Catching a Falling Can: Solving for Acceleration

[Jeramaya]

Homework Statement

"A friend leans out of an upper window of an apartment building and drops a canned beverage of your choice to you on the sidewalk below. Unfortunately, you aren't directly beneath the window; instead, you are standing where the angle to your friend is 75 degrees above horizontal. Thinking quickly, you start accelerating toward the point where the falling can will reach ground level. Find the constant acceleration of your motion that would allow you to catch the can as you arrive."

Homework Equations

The Attempt at a Solution

What I know is that I made up a weight for the can (.75 lbs), which I converted to Newtons (.75lb x 1N/.2248lbs = 3.3N). I know that I weigh 140 lbs, which I converted to 623 Newtons. The falling can has the equation F=ma, so I calculated the mass to be .34kg. The final y-position is zero--the point where I catch the can. The initial velocity in the y-direction for the can, as well as the initial velocity in the x-direction for me, are both zero. Since there is no time or final velocity given, I am really confused as to how to approach this problem. Any help/hints are greatly appreciated.

 

[timmay]

1. It will probably help you if you draw a diagram of the problem.

2. The acceleration of a falling object, neglecting resistances, is independent of weight. You should look at the basic equations of kinematics, found here.

3. Essentially, the catcher will have to reach the point where the object will hit the ground (ignore the fact that it would be easier to catch at head height, it's probably not taken into consideration for the question) at the same time as the falling object does. So you will have to calculate what distance the catcher is away from that point, and how long the object will take to fall to the ground.
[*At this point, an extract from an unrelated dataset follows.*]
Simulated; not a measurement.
{"reaction": "SnCl(NMe2)3 → SnCl(NMe2)2 + NMe2", "what": "Loss of NMe2 from chlorotris(dimethylamido)tin as a radical, in the gas", "ligands": {"NMe2": "dimethylamido"}, "about": "Each species is calculated as one uncharged molecule in vacuum, in its lowest form found, whatever its form in a real solid, liquid or vapour. Molecules are chosen to fill series, and some have never been made.", "series": ["Loss of NMe2 from MCl(NMe2)3 as a radical, in the gas", "Loss of X from SnClX3 as a radical, in the gas", "Loss of NMe2 from Sn(NMe2)3Z as a radical, in the gas", "Loss of NMe2 from Sn(NMe2)ₙCl₄₋ₙ as a radical, in the gas"], "method": {"program": "The DFT code, in Gaussian basis sets, with all electrons and scalar relativity (X2C).", "structures": "Shapes, conformers and spins were searched with the learned potential OrbMol-v2. The lowest few of each spin were then relaxed in PBE0-D3(BJ), which also gave the harmonic vibrations. That used x2c-TZVPPall on C and H, and the energies' basis on other atoms.", "energies": "Single points on those structures, each with a search for lower electronic states, in x2c-TZVPPall (quadruple zeta from K on) with added diffuse functions, and with no counterpoise correction. Open shells are unrestricted, and so is a singlet where that lowers it. Each species has the spin that is lowest in ωB97M-V, which is the main method. ωB97M(2) is a double hybrid.", "CCSD(T)": "On restricted Hartree–Fock orbitals, in x2c-TZVPPall, plus MP2's change on going to x2c-QZVPPall with added diffuse functions. Hf to Hg instead have cc-pwCVTZ-PP and cc-pwCVQZ-PP, with core potentials. The valence is correlated, with any shells just under it, and the rest is frozen. It isn't extrapolated to a complete basis.", "thermal_terms": "An ideal gas at 1 bar, of rigid rotors with PBE0-D3(BJ)'s unscaled harmonic vibrations. The entropy of modes under about 100 cm⁻¹ is damped by Grimme's formula. Only one conformer counts, so entropies and free energies of floppy molecules are rough. All the methods share these terms, and the spin–orbit shift.", "charges_and_bond_orders": "Intrinsic charges and spin populations come from the DFT code's own form of intrinsic atomic orbitals, and bond orders are Wiberg–Mayer indices in similar orbitals.", "spin_orbit_coupling": "Its shift is that of self-consistent two-component PBE0, in a triple-zeta basis with spin–orbit core potentials on heavy atoms. A light degenerate radical has its first-order lowering instead, and a free F, Cl or Br atom has its hydride's shift plus that lowering (an atom's from the DFT code's built-in PBE atom)."}, "check_against_measurements": "This reaction counts as unchecked, as the check had too few cases like it. On 36 measured main-group bond enthalpies (nearly all to H, halogens or alkyls, and none of them to Ga or In), ωB97M-V is off by a mean of 10 kJ/mol (3.1%), and passes the marks that were set beforehand.", "check_of_the_search": "Of 139 random reactions that were searched again, with 2.5 times the effort and other random starts, 0 of 263 species and 2 of 32 saddles came out over 4 kJ/mol lower. The largest fall in a barrier was 41 kJ/mol (13%). The reaction enthalpies moved by a mean of 0.1 kJ/mol (0.04%). That leaves out 1 whose repeat hadn't ended.", "doubts": ["Some of these results are doubtful; see the notes after them."], "products_less_reactants": {"enthalpy_at_298_K_kJ_per_mol": {"ωB97M-V": 236.3, "PBE0-D3(BJ)": 208.2, "r²SCAN-D4": 179.4, "ωB97M(2)": 243.9, "CCSD(T)": 274.2}, "agreement": "The 5 values agree on its sign. They span 95 kJ/mol, or 40% of ωB97M-V's.", "its_parts_kJ_per_mol": {"ωB97M-V electronic energy": 250.6, "spin–orbit shift": -0.1, "PBE0-D3(BJ) zero-point energy": -16.3, "heating to 298 K": 2.2}, "PBE0-D3(BJ)_entropy_at_298_K_J_per_mol_K": 211, "ωB97M-V_Gibbs_energy_at_1_bar_kJ_per_mol": {"298 K": 174, "500 K": 129, "700 K": 86}, "D3(BJ)_dispersion's_part_of_PBE0's_value_kJ_per_mol": 19.7}, "the_broken_bond_in_PBE0-D3(BJ)": {"ligand": "NMe2", "distances_Å": {"Sn–N": 2.006}, "bond_order": 0.82, "relaxed_force_constant_N_per_m": 272, "ligand's_intrinsic_charge_e": -0.33, "ligand's_Bader_charge_e": -0.5, "electronic_energy_to_part_the_unrelaxed_fragments_kJ_per_mol": 261, "their_relaxation_afterwards_kJ_per_mol": {"the rest": -38, "the ligand": -2}}, "ceilings_on_the_rate": {"method": "A rough ceiling, as no path was searched: the equilibrium constant, times the rate at which the two products would rejoin if every collision of hard spheres 5 Å across did so, and at most kT/h. A barrier to rejoining, a change of spin or the need to line up makes the real rate lower, perhaps by powers of ten. It's the forward rate alone, in the high-pressure limit, so a small molecule at a reactor's pressure can be far slower, and a surface far faster. The rates aren't checked against measurements, and an error of 10 kJ/mol changes one 8-fold at 300 °C. The methods share their entropies, whose error can be tenfold too, and isn't in the spread.", "200 °C": {"log10_of_the_rate_per_s": {"ωB97M-V": -5.1, "PBE0-D3(BJ)": -2.0, "r²SCAN-D4": 1.1, "ωB97M(2)": -6.0, "CCSD(T)": -9.3}, "spread_across_methods_in_powers_of_ten": 10.5, "in_ωB97M-V": {"set_by": "the products' parting", "ΔH_kJ_per_mol": 235, "log10_of_the_prefactor_of_exp(−ΔH/RT)_per_s": 20.8}}, "300 °C": {"log10_of_the_rate_per_s": {"ωB97M-V": -0.6, "PBE0-D3(BJ)": 2.0, "r²SCAN-D4": 4.6, "ωB97M(2)": -1.3, "CCSD(T)": -4.0}, "spread_across_methods_in_powers_of_ten": 8.6, "in_ωB97M-V": {"set_by": "the products' parting", "ΔH_kJ_per_mol": 234, "log10_of_the_prefactor_of_exp(−ΔH/RT)_per_s": 20.8}}, "400 °C": {"log10_of_the_rate_per_s": {"ωB97M-V": 2.6, "PBE0-D3(BJ)": 4.8, "r²SCAN-D4": 7.0, "ωB97M(2)": 2.0, "CCSD(T)": -0.3}, "spread_across_methods_in_powers_of_ten": 7.4, "in_ωB97M-V": {"set_by": "the products' parting", "ΔH_kJ_per_mol": 233, "log10_of_the_prefactor_of_exp(−ΔH/RT)_per_s": 20.7}}}, "species": [{"species": "SnCl(NMe2)3", "name": "chlorotris(dimethylamido)tin", "formula": "C6H18ClN3Sn", "spin": "singlet", "starts_relaxed": {"by the learned potential": 32, "by DFT, until clearly higher": 3}, "in_PBE0-D3(BJ)": {"bonds_to_the_centre": [{"ligand": "Cl", "count": 1, "distances_Å": {"Sn–Cl": 2.371}, "bond_order": 0.71, "relaxed_force_constant_N_per_m": 177, "ligand's_intrinsic_charge_e": -0.44}, {"ligand": "NMe2", "count": 3, "distances_Å": {"Sn–N": 2.006}, "bond_order": 0.82, "relaxed_force_constant_N_per_m": 272, "ligand's_intrinsic_charge_e": -0.33}], "angles_degrees": {"Cl–Sn–N": [109], "N–Sn–N": [110]}, "centre's_charge_e": {"intrinsic": 1.43, "Bader": 2.12}, "dipole_moment_D": 1.81, "highest_filled_level_eV": -6.42, "orbital_gap_eV": 5.61, "zero_point_energy_kJ_per_mol": 647.2, "entropy_at_298_K_J_per_mol_K": 551, "strongest_harmonic_infrared_bands_[cm⁻¹,km/mol]": [[985, 294], [1230, 174], [2965, 280], [2979, 254], [3028, 232]], "atoms_Å": "Sn 0.000 0.000 0.000; Cl 0.737 -1.397 1.768; C -2.736 -0.688 -0.951; N -1.334 -0.996 -1.119; C -1.093 -2.400 -1.363; H -3.210 -1.259 -0.138; H -2.871 0.375 -0.746; H -3.280 -0.922 -1.874; H -1.614 -2.711 -2.277; H -0.028 -2.593 -1.512; H -1.437 -3.048 -0.545; C -1.672 1.485 1.952; N -0.855 1.643 0.771; C -0.099 2.874 0.773; H -2.249 0.559 1.907; H -2.386 2.314 2.022; H -1.089 1.467 2.885; H -0.785 3.730 0.772; H 0.555 2.980 1.652; H 0.520 2.944 -0.124; C 2.820 0.807 -0.457; N 1.573 0.522 -1.130; C 1.760 -0.144 -2.398; H 3.441 1.456 -1.086; H 2.644 1.333 0.484; H 3.406 -0.095 -0.228; H 0.795 -0.361 -2.862; H 2.319 0.508 -3.080; H 2.322 -1.087 -2.314"}}, {"species": "SnCl(NMe2)2", "name": "chlorobis(dimethylamido)tin", "formula": "C4H12ClN2Sn", "spin": "doublet", "⟨S²⟩_in_ωB97M-V": 0.769, "starts_relaxed": {"by the learned potential": 32, "by DFT, until clearly higher": 2}, "in_PBE0-D3(BJ)": {"bonds_to_the_centre": [{"ligand": "Cl", "count": 1, "distances_Å": {"Sn–Cl": 2.39}, "bond_order": 0.79, "relaxed_force_constant_N_per_m": 162, "ligand's_intrinsic_charge_e": -0.43}, {"ligand": "NMe2", "count": 1, "distances_Å": {"Sn–N": 2.072}, "bond_order": 0.84, "relaxed_force_constant_N_per_m": 170, "ligand's_intrinsic_charge_e": -0.26}, {"ligand": "NMe2", "count": 1, "distances_Å": {"Sn–N": 2.096}, "bond_order": 0.84, "relaxed_force_constant_N_per_m": 124, "ligand's_intrinsic_charge_e": -0.16}], "angles_degrees": {"Cl–Sn–N": [97, 103], "N–Sn–N": [100]}, "centre's_charge_e": {"intrinsic": 0.85, "Bader": 1.38}, "centre's_intrinsic_spin_population": 0.28, "dipole_moment_D": 3.61, "highest_filled_level_eV": -5.94, "orbital_gap_eV": 2.42, "zero_point_energy_kJ_per_mol": 428.2, "entropy_at_298_K_J_per_mol_K": 482, "strongest_harmonic_infrared_bands_[cm⁻¹,km/mol]": [[1242, 93], [1442, 114], [2971, 496], [2980, 162], [3015, 66]], "atoms_Å": "Sn 0.000 0.000 0.000; Cl -1.226 -1.907 0.757; C 0.963 -0.134 2.919; N 0.938 0.668 1.723; C 2.133 1.460 1.568; H 0.986 0.523 3.800; H 1.846 -0.786 2.980; H 0.072 -0.757 2.986; H 3.055 0.861 1.570; H 2.108 2.031 0.636; H 2.214 2.178 2.395; C -2.698 1.058 -0.983; N -1.618 1.331 -0.072; C -1.350 2.736 0.090; H -2.856 -0.017 -1.074; H -2.540 1.481 -1.985; H -3.621 1.501 -0.588; H -0.553 2.885 0.821; H -2.254 3.232 0.466; H -1.074 3.241 -0.846"}}, {"species": "NMe2", "name": "dimethylaminyl radical", "formula": "C2H6N", "smiles": "C[N]C", "spin": "doublet", "⟨S²⟩_in_ωB97M-V": 0.754}], "notes_on_the_results": {"doubts": ["ωB97M-V's reaction energy is 38 kJ/mol below CCSD(T)'s 288 (both electronic), so the main value is unsure.", "The DFT code warned of SnCl(NMe2)2 in CCSD(T) (reference not lowest), so that method's value is less sure."]}, "run_times": ["search over shapes, conformers and spins, with the learned potential OrbMol-v2, 3 runs (9 to 29 atoms): 11 to 278 s each on 4 vCPUs (AMD EPYC).", "PBE0-D3(BJ) relaxations and vibrations, in the DFT code (29 atoms): 472 s on 16 vCPUs (AMD EPYC).", "single points in four functionals, with PBE0's charges and bond orders, in the DFT code (29 atoms): 173 s on 16 vCPUs (AMD EPYC).", "PBE0-D3(BJ) relaxations and vibrations, in the DFT code (20 atoms): 460 s on 8 vCPUs (AMD EPYC).", "single points in four functionals, with PBE0's charges and bond orders, in the DFT code (20 atoms): 150 s on 8 vCPUs (AMD EPYC).", "PBE0-D3(BJ) relaxations and vibrations, in the DFT code (9 atoms): 16 s on 4 vCPUs (AMD EPYC).", "single points in four functionals, with PBE0's charges and bond orders, in the DFT code (9 atoms): 31 s on 4 vCPUs (AMD EPYC).", "PBE0 single points without and with spin–orbit coupling, in the DFT code, 2 runs (20 to 29 atoms): 39 to 113 s each on 8 vCPUs (AMD EPYC).", "CCSD(T) in a triple-zeta basis, and MP2 in a quadruple-zeta one, in the DFT code (29 atoms): 51 s on one H200.", "CCSD(T) in a triple-zeta basis, and MP2 in a quadruple-zeta one, in the DFT code (20 atoms): 114 s on one H100.", "PBE0 single points without and with spin–orbit coupling, in the DFT code (9 atoms): 23 s on 4 vCPUs (AMD EPYC).", "CCSD(T) in a triple-zeta basis, and MP2 in a quadruple-zeta one, in the DFT code (9 atoms): 28 s on 8 vCPUs (AMD EPYC).", "PBE0-D3(BJ) single points of the two unrelaxed fragments, in the DFT code (20 atoms): 12 s on 8 vCPUs (AMD EPYC)."]}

r²SCAN+rVV10's energies, in HSE06's gap of 1.85 eV on r²SCAN's structure, has no level in the gap.", "At a charge of 0, it has 3 Hf at 2.10 Å, where S had 3 Hf at 2.55 Å, and lies 0.7 Å off the site.", "The defect's own relaxation in HSE06 gained 0.03 eV at +2 and 0.00 eV at 0."], "on DD-RSH-CAM": ["Our DFT code then relaxed the perfect cell and two of the defect's structures in DD-RSH-CAM, on the same lattice but without dispersion forces. The perfect cell's atoms moved by up to 0.01 Å, which gained 0.02 eV, and the defect's structures were given the same moves beforehand. The valence-band top is the perfect cell's highest level, moved by DD-RSH-CAM's step from its k-point to the true top. The gap of 2.05 eV is DD-RSH-CAM's by our DFT code on r²SCAN's structure, less the 0.02 eV by which relaxing narrowed it at the cell's k-point. DD-RSH-CAM's share of exact exchange falls from 100% at short range to 13% at long range, which is the inverse of the crystal's electronic permittivity, and is half way between at 0.4 Å. Where a band edge is made of d levels whose shell isn't full, DD-RSH-CAM's gap can be far too wide: by 1 to 3 eV in the monoxides from MnO to NiO (Liu et al., 2020, J. Phys.: Condens. Matter 32, 015502). In our tests it is 0.7 eV too wide in TiO₂, whose shell is empty, and in LiCoO₂, whose cobalt has no moment, it is 6.5 eV where HSE06 gives 4.2.", "At each structure's end our DFT code searched for a lower electronic state, with the net spin free. The atoms were held in that search, so it can miss a state that is lower only once they have moved. For the states that count it found none more than 0.03 eV lower.", "With r²SCAN+rVV10, VASP also relaxed the states that are stable or nearly so in a larger supercell, of 108 atoms whose images lie 13.9 Å apart, and corrected them likewise. That changed their energies by 0.00 eV at 0. In that cell they and the perfect crystal were last relaxed with four k-points in place of one, which by itself changed their energies by up to 0.01 eV. DD-RSH-CAM wasn't run in that cell, and its energies at those charges are given the same changes. Any other charge takes the change of the nearest one that was repeated.", "The defect is neutral at every Fermi level, with no level found in the gap. No positive state was found to be stable in the gap. No negative state was found to be stable in the gap.", "Counting from the valence-band top, the study from r²SCAN+rVV10's energies, in HSE06's gap of 1.9 eV, has no level in the gap.", "At a charge of 0, it has 3 Hf at 2.09 Å, where S had 3 Hf at 2.55 Å, and lies 0.7 Å off the site.", "The defect's own relaxation in DD-RSH-CAM gained 0.05 eV at +2 and 0.01 eV at 0."]}, "run_times": ["HSE06 single point, with a search for lower states, in our DFT code (54 atoms): 1,807 s on 8 vCPUs (Intel Xeon).", "HSE06 relaxation, with a search for lower states, in our DFT code, 3 runs (54 atoms): 562 to 1,543 s each on 8 vCPUs (AMD EPYC, Intel Xeon).", "HSE06 band edges of the host in our DFT code (3 atoms): 27 s on 16 vCPUs (Intel Xeon).", "DD-RSH-CAM single point, with a search for lower states, in our DFT code (54 atoms): 2,015 s on 8 vCPUs (Intel Xeon).", "DD-RSH-CAM relaxation, with a search for lower states, in our DFT code, 3 runs (54 atoms): 874 to 3,627 s each on 8 vCPUs (AMD EPYC, Intel Xeon).", "DD-RSH-CAM band edges of the host in our DFT code (3 atoms): 42 s on 16 vCPUs (Intel Xeon).", "HSE06 single point of a reference in our DFT code, 2 runs (2 to 32 atoms): 10 to 114 s each on 8 vCPUs (AMD EPYC).", "r²SCAN+rVV10 single point, with a search for lower states, in our DFT code, 2 runs (54 atoms): 65 to 72 s each on 8 vCPUs (AMD EPYC, Intel Xeon).", "r²SCAN+rVV10 single point of a reference in our DFT code, 2 runs (2 to 32 atoms): 8 to 19 s each on 8 vCPUs (AMD EPYC)."]}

Have a go and see how you do.

 

[Carid]

Don't worry about the mass of the can. Galileo Galilei demonstrated a long time ago that a small connon ball and a big cannon ball dropped from the top of the tower in Pisa both reached the ground at the same moment. Both cannon balls accelerated at g = 9.8metres/sec/sec.
The point is to think about the shape of the triangle linking you, your friend and the spot where you will catch the can. The ratio of the length of the vertical side of the triangle and the length of the horizontal side of the triangle will be numerically the same as the ratio of the acceleration of the can and the acceleration you'll have to make. No forces need to be calculated.

 

[Jeramaya]

OK. So if I take the bottom of the triangle to be side A, and the vertical side of the triangle to be B, I can set it up like this:

Tan 75 degrees = B/A = Accel. of can in y-direction / Accel. of me in x-direction

Then,

Accel. of me in x-direction = Accel. of can in y-direction / Tan 75 degrees
= 9.80m/s/s / Tan 75 degrees = 2.63 m/s/s

Does my mass have nothing to do with the equation then?

 

[Carid]

No. Forget mass.

The equation to consider is one of the kinematic ones for constant acceleration

DistanceCovered = (InitialVelocity*Time) + 0.5*Acceleration*Time*Time

For you and the can, the InitialVelocity is zero, so we can neglect that part of the equation.

For both you and the can, the Time taken is the same. (Otherwise you'll be too early or too late to catch it).

So we find that for both you and the can, the DistanceCovered is proportional to the Acceleration.

I agree with your numerical result.